**How to complete this task:** List the three types of hardware that the passage on cryptocurrency mining says can be used to mine coins.

**Passage shown:**
== == ==

Mining difficulty is a vital part of mining, and it effectively determines the rate of supply of new coins. As mining difficulty increases it becomes harder to mine that coin as more complex calculations are required. If there are advances in mining a coin from CPU to GPU for from GPU to ASICs this will inevitably drive up the difficulty. Bitcoin for example is now unprofitable to mine with GPUs as the difficulty has increased exponentially due to the rise of ASIC miners.
A wallet is a storage place for cryptocurrencies. Wallets typically have public and private keys however exchange. Never share your private keys! You only own a wallet if you have a private key! Wallets can be online or offline (not connected to the internet). You’ll need a wallet if you plan on mining as this will be the destination to store all the cryptocurrency you mine.
An exchange is somewhere that you can turn your sweet crypto you mined into a FIAT currency such as USD or EUR or use it to buy some other altcoin. Some exchanges such as coin base, only facilitate FIAT currency to a selection of cryptocurrencies i.e BTC to EUR, other exchanges such as Poloniex only facilitate cryptocurrencies to other cryptocurrencies such as BTC to ETH. You should select the appropriate exchanges for you to create accounts on depending on the coins you plan on mining.
A mining pool is a group of miners who work together combining their computational power for the sharing of block rewards. Mining pools are much more common than solo mining and typically are more reliable and consistent in terms of continuous revenue. Mining pools typically also charge a fee for the maintenance of the pool and keeping the pool secure. Mining pools typically have a payment threshold that needs to be achieved before a user can withdraw their mined cryptocurrency.
In essence, they do the same thing however they are all different pieces of hardware, suited to doing different things. CPU mining is limited to altcoins which allow it and typically are unprofitable. GPU mining is very popular as it is relatively cheap and diverse with prices of GPUs averaging out similarly over time. GPU mining is diverse enough to mine most coins with the exception of those which can be mined only by CPU and ASIC. ASIC mining is a dedicated device designed for the sole purpose of mining a particular coin or algorithm. Although originally designed for Bitcoin, ASICs have recently been designed for Monero and Ethereum.
Solo mining is when a miner attempts to mine an entire block by themselves and thus receiving all of a block reward. Due to the size of networks these days it is extremely unpopular for miners to solo mine as it is effectively pure luck for a miner to find and mine a block first. It is much more common for miners to mine as part of a mining pool.

== == ==

**Available data:**
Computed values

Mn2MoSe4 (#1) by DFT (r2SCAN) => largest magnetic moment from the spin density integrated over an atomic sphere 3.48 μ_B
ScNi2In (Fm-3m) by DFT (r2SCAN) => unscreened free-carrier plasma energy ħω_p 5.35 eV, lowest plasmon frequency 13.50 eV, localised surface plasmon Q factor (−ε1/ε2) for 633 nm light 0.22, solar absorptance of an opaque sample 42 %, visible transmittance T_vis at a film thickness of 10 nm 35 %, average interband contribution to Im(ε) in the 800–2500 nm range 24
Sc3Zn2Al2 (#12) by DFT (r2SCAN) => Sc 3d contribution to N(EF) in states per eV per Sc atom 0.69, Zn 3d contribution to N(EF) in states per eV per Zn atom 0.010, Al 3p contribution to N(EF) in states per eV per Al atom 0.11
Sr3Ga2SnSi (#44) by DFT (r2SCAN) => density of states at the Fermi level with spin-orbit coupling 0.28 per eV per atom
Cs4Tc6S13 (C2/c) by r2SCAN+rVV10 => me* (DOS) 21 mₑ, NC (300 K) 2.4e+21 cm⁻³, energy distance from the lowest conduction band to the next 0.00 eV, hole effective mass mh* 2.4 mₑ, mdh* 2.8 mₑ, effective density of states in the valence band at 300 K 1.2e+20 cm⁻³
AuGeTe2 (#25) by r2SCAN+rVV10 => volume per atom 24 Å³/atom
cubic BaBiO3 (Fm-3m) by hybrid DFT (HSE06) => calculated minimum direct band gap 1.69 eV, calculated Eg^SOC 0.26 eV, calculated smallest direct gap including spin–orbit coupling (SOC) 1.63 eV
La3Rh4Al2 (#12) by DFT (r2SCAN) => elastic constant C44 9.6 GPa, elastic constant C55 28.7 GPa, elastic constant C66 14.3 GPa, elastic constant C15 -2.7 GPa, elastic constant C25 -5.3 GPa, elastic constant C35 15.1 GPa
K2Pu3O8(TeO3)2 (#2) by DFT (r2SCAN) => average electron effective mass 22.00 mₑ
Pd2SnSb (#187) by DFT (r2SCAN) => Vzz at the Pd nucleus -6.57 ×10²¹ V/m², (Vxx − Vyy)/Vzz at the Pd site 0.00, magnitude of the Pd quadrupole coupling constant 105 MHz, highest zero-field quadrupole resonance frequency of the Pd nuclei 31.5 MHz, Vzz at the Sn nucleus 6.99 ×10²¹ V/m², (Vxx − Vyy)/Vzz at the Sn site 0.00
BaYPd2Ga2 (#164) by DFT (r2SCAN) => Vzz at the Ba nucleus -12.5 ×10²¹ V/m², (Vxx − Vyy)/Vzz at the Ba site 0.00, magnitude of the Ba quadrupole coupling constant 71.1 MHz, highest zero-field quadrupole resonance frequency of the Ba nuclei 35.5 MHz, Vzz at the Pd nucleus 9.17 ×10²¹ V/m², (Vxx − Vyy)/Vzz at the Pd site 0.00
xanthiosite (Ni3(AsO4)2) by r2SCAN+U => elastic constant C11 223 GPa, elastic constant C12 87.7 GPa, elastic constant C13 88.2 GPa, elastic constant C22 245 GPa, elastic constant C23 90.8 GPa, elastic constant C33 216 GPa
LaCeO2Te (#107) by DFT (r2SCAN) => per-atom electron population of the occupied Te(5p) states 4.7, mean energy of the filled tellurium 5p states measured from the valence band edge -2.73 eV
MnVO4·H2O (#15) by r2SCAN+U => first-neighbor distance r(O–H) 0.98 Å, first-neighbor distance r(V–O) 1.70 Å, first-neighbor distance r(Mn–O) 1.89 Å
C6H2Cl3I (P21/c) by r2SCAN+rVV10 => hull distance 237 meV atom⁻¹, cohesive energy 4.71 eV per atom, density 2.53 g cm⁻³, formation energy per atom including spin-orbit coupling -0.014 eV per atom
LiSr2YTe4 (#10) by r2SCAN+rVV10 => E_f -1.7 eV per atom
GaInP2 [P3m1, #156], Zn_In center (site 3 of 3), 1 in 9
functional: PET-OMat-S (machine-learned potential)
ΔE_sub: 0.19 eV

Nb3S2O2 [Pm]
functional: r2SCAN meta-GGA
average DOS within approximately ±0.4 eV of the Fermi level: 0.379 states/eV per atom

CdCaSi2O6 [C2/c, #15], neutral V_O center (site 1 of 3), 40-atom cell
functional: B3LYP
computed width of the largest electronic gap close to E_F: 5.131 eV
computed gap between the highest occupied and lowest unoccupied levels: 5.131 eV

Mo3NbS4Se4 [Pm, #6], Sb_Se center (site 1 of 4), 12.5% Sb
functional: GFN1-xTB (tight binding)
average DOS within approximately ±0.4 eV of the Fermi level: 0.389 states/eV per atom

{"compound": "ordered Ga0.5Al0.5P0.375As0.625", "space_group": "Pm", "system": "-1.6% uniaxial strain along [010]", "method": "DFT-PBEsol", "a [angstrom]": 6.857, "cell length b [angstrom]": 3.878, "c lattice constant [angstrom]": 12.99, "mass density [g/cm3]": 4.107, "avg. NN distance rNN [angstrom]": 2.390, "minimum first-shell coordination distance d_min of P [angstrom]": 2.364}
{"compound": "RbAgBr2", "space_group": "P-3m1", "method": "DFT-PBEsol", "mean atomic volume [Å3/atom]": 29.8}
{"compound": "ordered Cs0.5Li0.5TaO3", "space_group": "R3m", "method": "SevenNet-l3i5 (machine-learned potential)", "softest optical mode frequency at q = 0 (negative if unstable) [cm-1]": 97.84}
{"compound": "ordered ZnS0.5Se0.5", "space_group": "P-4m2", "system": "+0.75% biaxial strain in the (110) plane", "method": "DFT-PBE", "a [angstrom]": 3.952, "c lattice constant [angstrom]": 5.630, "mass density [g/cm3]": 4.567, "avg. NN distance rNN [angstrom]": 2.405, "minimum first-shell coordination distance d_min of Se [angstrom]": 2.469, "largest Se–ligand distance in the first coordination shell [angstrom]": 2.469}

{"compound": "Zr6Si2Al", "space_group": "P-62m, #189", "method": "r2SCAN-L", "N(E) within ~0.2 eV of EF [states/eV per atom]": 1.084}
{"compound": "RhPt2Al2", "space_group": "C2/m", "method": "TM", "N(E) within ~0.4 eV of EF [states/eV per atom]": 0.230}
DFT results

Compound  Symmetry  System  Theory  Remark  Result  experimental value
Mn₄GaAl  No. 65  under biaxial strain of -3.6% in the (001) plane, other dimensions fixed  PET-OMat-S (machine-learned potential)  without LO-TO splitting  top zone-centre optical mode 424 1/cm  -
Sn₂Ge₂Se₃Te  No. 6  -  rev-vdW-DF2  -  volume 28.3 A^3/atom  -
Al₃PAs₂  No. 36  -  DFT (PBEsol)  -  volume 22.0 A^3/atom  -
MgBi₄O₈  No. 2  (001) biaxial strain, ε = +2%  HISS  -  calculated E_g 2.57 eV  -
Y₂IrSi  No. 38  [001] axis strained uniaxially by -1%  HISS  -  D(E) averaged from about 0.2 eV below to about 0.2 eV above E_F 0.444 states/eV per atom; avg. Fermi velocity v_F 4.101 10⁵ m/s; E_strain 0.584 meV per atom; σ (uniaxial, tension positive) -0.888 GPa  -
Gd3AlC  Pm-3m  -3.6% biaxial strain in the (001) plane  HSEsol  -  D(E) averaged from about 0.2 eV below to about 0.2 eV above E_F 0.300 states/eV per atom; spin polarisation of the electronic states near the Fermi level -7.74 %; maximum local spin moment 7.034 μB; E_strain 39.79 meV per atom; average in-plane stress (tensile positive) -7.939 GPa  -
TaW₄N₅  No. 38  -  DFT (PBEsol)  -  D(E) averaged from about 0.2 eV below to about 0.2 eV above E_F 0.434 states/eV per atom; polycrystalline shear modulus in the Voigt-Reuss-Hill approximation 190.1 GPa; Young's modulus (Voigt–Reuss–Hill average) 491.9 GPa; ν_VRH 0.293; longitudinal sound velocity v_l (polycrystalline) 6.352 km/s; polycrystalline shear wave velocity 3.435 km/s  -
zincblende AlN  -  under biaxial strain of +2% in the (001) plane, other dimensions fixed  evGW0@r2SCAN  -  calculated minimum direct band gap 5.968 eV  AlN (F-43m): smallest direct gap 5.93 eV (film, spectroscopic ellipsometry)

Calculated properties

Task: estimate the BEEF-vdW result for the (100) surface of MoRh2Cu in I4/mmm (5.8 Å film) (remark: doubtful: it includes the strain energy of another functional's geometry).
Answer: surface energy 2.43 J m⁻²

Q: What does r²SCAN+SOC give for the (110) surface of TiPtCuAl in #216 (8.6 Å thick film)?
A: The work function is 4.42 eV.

== == ==

**Response to the task:** CPU, GPU, ASIC